Walter Piston: String Quartets Nos. 1, 2 & 3. The Portland String Quartet. Northeastern NR 9001 CD (1988), no barcode

 

 

Quartets 1 & 2 recorded May 1983, Quartet No. 3 November 1982, at the Houghton Memorial Chapel, Wellesley College

Nothing entirely original or uniquely personal, but a very enjoyable output nonetheless
Originally posted on Amazon.com,  17 January 2009

In the early to mid-1980s Northwestern University did great service to American music by recording the complete String Quartets of Walter Piston, a central figure of American music in the 2nd half of the 20th Century, complemented with the Piano Quintet, the Flute Quintet, the Piano Sonata, Improvisation and Passacaglia for piano. The Quartets and Flute Quintet were first issued on LP (Nos. 1 & 2 on NR 216, 3 & 4 on NR 214, 5 and Flute Quintet on NR 208) then, in reshuffled couplings, on 2 CDs, to which Northeastern added one more, and this is one of the three instalments. The two others are NR 9002 CD (with String Quartets Nos. 4 & 5 and Quintet for Flute and String Quartet) and NR 232-CD (Sonata for Piano, Improvisation, Passacaglia, Piano Quintet) – links will open new tab to my reviews.

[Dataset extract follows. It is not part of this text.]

Computed values

C5H5NO3SZn [P21/c] by r²SCAN+rVV10 -> pressure derivative of the band gap -50.9 meV/GPa, calculated dE_g/d ln V 0.64 eV, calculated direct band gap deformation potential ∂E_g,dir/∂ln V 1.10 eV, inverse volume compressibility 12.6 GPa
Na3Ca2AuO6 [C2/m] by r²SCAN -> pressure derivative of the band gap -4.1 meV/GPa, calculated dE_g/d ln V 0.32 eV, calculated direct band gap deformation potential ∂E_g,dir/∂ln V 0.18 eV, inverse volume compressibility 79.2 GPa
Cs2GeF6 [Fm-3m] by r²SCAN -> pressure derivative of the band gap 134 meV/GPa, calculated dE_g/d ln V -2.50 eV, calculated direct band gap deformation potential ∂E_g,dir/∂ln V -2.50 eV, inverse volume compressibility 18.6 GPa
Cs2Se2O5 [Cm] by r²SCAN+rVV10 -> pressure derivative of the band gap -45.2 meV/GPa, calculated dE_g/d ln V 1.03 eV, calculated direct band gap deformation potential ∂E_g,dir/∂ln V -0.28 eV, inverse volume compressibility 22.8 GPa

Piston’s language is decidedly 20th Century and decidedly of his times. His first three quartets bring to mind Hindemith and Bartok, which, in the mid-1930s, was neither avant-garde nor backward-looking. They exude great rhythmic exuberance and bite in the fast, outer movements, and brooding emotional intensity in the slow movements. His style didn’t evolve much. While the 4th Quartet from 1953 has moments of surprisingly pastoral mood, the 5th, written in 1962, reverts to the Bartokian angularity of his first three. In fact, it is striking how much the opening allegro sounds like a sequel to the same movement of Quartet No.1, and the middle adagio like an afterthought of the same in Quartet No. 2 (see my review of the companion disc).

The First String Quartet was composed in 1933 and its outer movements have a forward-moving and biting rhythmic vigor reminiscent of Hindemith (the liner notes point the the German emigre was a close personal friend of Piston). As such, it is pleasant but not entirely original, although the galloping rhythms in the compact finale are quite irresistible. But the slow-moving, alternately brooding and elegiac middle adagio, with an anguished fugal climax, is the emotional heart of the composition. Ravel (String Quartet) and Roussel (Serenade) passingly came to mind.

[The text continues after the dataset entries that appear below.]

Simulation summary

epsilon-Fe2O3; r²SCAN+U; formation energy from the elements -1.67 eV per atom [observed: formation enthalpy = -797.9 kJ/mol (acid solution calorimetry)]
tetragonal Ba3O2(O2) in I4/mmm; r²SCAN; calculated electronic band gap 1.98 eV
TiV2C3 in C2/m; PBEsol+DMFT at 600 K with a fixed double counting; spectral weight on magnetic ions normalised to the total at the poorer edge of the DMFT energy gap, assigned 0 if there is no gap or a broad band sets it 0.00 %
monoclinic Ru2Cu4Si in Cm; r²SCAN; magnetic moment per atom 0.00 μB per atom
SrFeSi in P-6m2; r²SCAN; formation energy from the elements -0.15 eV per atom
cubic LaCoO3 in Pm-3m; r²SCAN; shear modulus μ 141 GPa; E 347 GPa [observed: LaCoO3 (R-3c): Young's modulus = 83 GPa (ceramic)]
Zr2NbAl in P42/mmc; r²SCAN; formation energy from the elements -0.19 eV per atom
rhombohedral FeIr2Cu in R-3m; r²SCAN; shear modulus μ 116 GPa; E 302 GPa
HfNbMn3Al in P63mc, (11-20) surface; r²SCAN; surface energy γ 2.16 J/m²
monoclinic Ca3HfO5 in C2/m; r²SCAN; formation energy from the elements -3.39 eV per atom
orthorhombic Zr2Zn2Sn in Cmmm; r²SCAN; average volume per atom 18.8 Å³ per atom
rhombohedral SrThN2 in R-3m; r²SCAN; K0 124 GPa
orthorhombic PdGeO4 in Cmmm; r²SCAN; calculated electronic band gap 0.00 eV
CdAl3Sb5 in C2; r²SCAN+rVV10; formation energy from the elements -0.13 eV per atom
rhombohedral BiNi2TiO6 in R-3; r²SCAN+U+rVV10 (remark: the magnetic order is undecided); magnetic moment per atom 0.00 μB per atom
rhombohedral MgZnGa2AlAs3S2 in R3m; HSE; magnetic moment per atom 0.00 μB per atom
AgSi3As5 in P63mc; r²SCAN+rVV10; formation energy from the elements 0.03 eV per atom
rhombohedral CrWN2 in R-3m; r²SCAN; mass per unit volume 10.43 g/cm³; E_hull (compound itself excluded from the hull) 360 meV atom⁻¹; energy of cohesion 5.57 eV per atom; electronic DOS g(EF) 0.38 per eV per atom
rhombohedral ScBi3As4 in R-3m; r²SCAN+rVV10; average volume per atom 25.1 Å³ per atom
(211)-oriented cubic Pa3C4 surface in I-43d; r²SCAN; surface energy γ 0.79 J/m²
Ba2Sb2O7 in Imma; r²SCAN; mass per unit volume 6.42 g/cm³; E_hull (compound itself excluded from the hull) 19 meV atom⁻¹; energy of cohesion 4.88 eV per atom
(110)-oriented Heusler ScPd2Pb surface; r²SCAN; surface energy γ 1.03 J/m²
cubic Ti5Cu8Zn3 in Pm-3m; r²SCAN; K0 142 GPa
monoclinic AuIrO4 in C2/m; r²SCAN+rVV10; average volume per atom 12.9 Å³ per atom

The Second Quartet was written two years later and opens with a slow introduction in the same somber, brooding mood as the 1st Quartet’s adagio, rising to an intense climax interrupted by the same kind of vigorous and biting allegro, but here written in even more gnarled and angular melodic phrases, with a fury reminiscent now of Bartok. Follows a stern and brooding adagio,with an elaborate “dissonant counterpoint” reminiscent of Ruggles and Charles Seeger. In its liveliness and almost folk-like melodic contour (but slightly dissonant) the finale is the most “American”-sounding, I find.

Jump twelve years to 1947 and here comes the Third Quartet. Rhythmic vigor again in the outer movements, even squareness in the first, and a dance-like boisterousness in the finale, but crossed by a more gentle and lyrical mood which was already in evidence in the Flute Quintet from 1942. Again the middle Lento reaches heights of emotional intensity – these central adagios are really the core of Piston’s message.

I hear nothing entirely original in Piston’s Quartet and nothing as uniquely personal as in the Quartets of William Schuman for instance (see my review of his String Quartets No. 2, No. 3, No. 5 performed by the Lydian Quartet on Harmonia Mundi HMU 907114), but they are well-crafted and very enjoyable nonetheless, and the middle movements of the First and Third String Quartets are even better than that.

There is not much competition for this music. There is another recording of the First Quartet, published in 1991, by the Chester String Quartet on Koch International Classics 3-7069-2 H1 (paired with Quincy Porter’s String Quartet No. 3 and Barber’s String Quartet op. 11), barcode 099923706922, which I don’t have. I do have an alternative version of the 5th, by the more than serviceable Kohon Quartet on a VoxBox 2-CD set, CDX 5090 (link to my review), devoted to “American String Quartets 1900-1950” (although three on that set, including Piston’s, were composed later than 1950), and here the Portlands are better: more dynamic and with more tonal lustre. So let’s assume these same qualities are at play and all the other quartets.